AIM OF THE EXERCISE »
Lines from the beginning of the data below through the one containing "HSE06+D3(BJ) run on" are to be printed exactly as they appear.

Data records
━━━━━━━━

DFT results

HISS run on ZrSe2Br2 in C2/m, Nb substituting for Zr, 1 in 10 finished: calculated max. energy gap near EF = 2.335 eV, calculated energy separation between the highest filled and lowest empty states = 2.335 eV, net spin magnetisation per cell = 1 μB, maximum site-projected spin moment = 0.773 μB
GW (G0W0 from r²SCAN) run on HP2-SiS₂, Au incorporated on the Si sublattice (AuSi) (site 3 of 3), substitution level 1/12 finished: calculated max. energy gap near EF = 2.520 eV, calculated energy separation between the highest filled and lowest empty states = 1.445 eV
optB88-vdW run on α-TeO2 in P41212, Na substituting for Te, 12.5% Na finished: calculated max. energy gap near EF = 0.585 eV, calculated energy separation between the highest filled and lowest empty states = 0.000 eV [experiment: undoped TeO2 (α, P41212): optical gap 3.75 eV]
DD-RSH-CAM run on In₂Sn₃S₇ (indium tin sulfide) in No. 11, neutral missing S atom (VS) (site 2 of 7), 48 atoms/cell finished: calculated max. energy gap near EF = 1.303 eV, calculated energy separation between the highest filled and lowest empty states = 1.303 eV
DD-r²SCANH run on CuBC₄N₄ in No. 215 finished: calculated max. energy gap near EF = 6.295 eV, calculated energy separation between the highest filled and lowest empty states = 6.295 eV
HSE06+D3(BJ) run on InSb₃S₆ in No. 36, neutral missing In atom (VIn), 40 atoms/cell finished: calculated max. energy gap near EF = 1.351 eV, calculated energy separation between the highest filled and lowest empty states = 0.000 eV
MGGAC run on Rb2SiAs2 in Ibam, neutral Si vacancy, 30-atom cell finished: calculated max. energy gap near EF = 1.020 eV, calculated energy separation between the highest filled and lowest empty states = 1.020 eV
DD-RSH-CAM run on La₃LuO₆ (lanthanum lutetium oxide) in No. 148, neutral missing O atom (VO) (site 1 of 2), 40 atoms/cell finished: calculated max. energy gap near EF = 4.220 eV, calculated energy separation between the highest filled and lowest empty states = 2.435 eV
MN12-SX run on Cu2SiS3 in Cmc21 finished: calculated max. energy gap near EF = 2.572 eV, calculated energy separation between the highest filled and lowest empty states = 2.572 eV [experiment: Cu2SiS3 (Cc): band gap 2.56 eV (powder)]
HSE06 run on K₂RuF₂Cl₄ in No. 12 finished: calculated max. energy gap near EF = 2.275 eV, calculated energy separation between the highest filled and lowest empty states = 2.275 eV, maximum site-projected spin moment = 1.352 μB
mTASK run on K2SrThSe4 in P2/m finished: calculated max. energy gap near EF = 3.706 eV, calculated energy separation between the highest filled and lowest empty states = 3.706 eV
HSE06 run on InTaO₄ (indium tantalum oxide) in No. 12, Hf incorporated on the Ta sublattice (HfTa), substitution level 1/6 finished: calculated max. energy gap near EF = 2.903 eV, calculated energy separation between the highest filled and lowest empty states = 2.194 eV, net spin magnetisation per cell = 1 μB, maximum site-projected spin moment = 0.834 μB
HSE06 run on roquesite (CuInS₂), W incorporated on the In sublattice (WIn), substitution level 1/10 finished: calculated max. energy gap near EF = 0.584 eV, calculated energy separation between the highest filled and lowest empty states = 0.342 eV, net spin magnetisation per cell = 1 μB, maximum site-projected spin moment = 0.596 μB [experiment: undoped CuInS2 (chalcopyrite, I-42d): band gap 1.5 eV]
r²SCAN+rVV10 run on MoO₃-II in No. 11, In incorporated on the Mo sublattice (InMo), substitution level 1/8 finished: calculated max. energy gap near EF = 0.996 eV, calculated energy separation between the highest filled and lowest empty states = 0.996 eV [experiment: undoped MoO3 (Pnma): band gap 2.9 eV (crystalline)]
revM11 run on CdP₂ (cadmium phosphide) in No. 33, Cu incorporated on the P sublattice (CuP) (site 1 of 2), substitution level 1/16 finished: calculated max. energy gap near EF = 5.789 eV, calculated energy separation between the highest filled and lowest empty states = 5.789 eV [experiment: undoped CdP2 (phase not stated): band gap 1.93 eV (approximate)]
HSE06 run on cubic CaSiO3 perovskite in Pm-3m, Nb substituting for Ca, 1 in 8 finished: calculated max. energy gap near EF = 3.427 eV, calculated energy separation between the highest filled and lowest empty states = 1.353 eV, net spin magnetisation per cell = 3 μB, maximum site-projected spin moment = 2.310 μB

━━━━━━━━

ANSWER TO THE PROBLEM »
DFT results

HISS run on ZrSe2Br2 in C2/m, Nb substituting for Zr, 1 in 10 finished: calculated max. energy gap near EF = 2.335 eV, calculated energy separation between the highest filled and lowest empty states = 2.335 eV, net spin magnetisation per cell = 1 μB, maximum site-projected spin moment = 0.773 μB
GW (G0W0 from r²SCAN) run on HP2-SiS₂, Au incorporated on the Si sublattice (AuSi) (site 3 of 3), substitution level 1/12 finished: calculated max. energy gap near EF = 2.520 eV, calculated energy separation between the highest filled and lowest empty states = 1.445 eV
optB88-vdW run on α-TeO2 in P41212, Na substituting for Te, 12.5% Na finished: calculated max. energy gap near EF = 0.585 eV, calculated energy separation between the highest filled and lowest empty states = 0.000 eV [experiment: undoped TeO2 (α, P41212): optical gap 3.75 eV]
DD-RSH-CAM run on In₂Sn₃S₇ (indium tin sulfide) in No. 11, neutral missing S atom (VS) (site 2 of 7), 48 atoms/cell finished: calculated max. energy gap near EF = 1.303 eV, calculated energy separation between the highest filled and lowest empty states = 1.303 eV
DD-r²SCANH run on CuBC₄N₄ in No. 215 finished: calculated max. energy gap near EF = 6.295 eV, calculated energy separation between the highest filled and lowest empty states = 6.295 eV
HSE06+D3(BJ) run on InSb₃S₆ in No. 36, neutral missing In atom (VIn), 40 atoms/cell finished: calculated max. energy gap near EF = 1.351 eV, calculated energy separation between the highest filled and lowest empty states = 0.000 eV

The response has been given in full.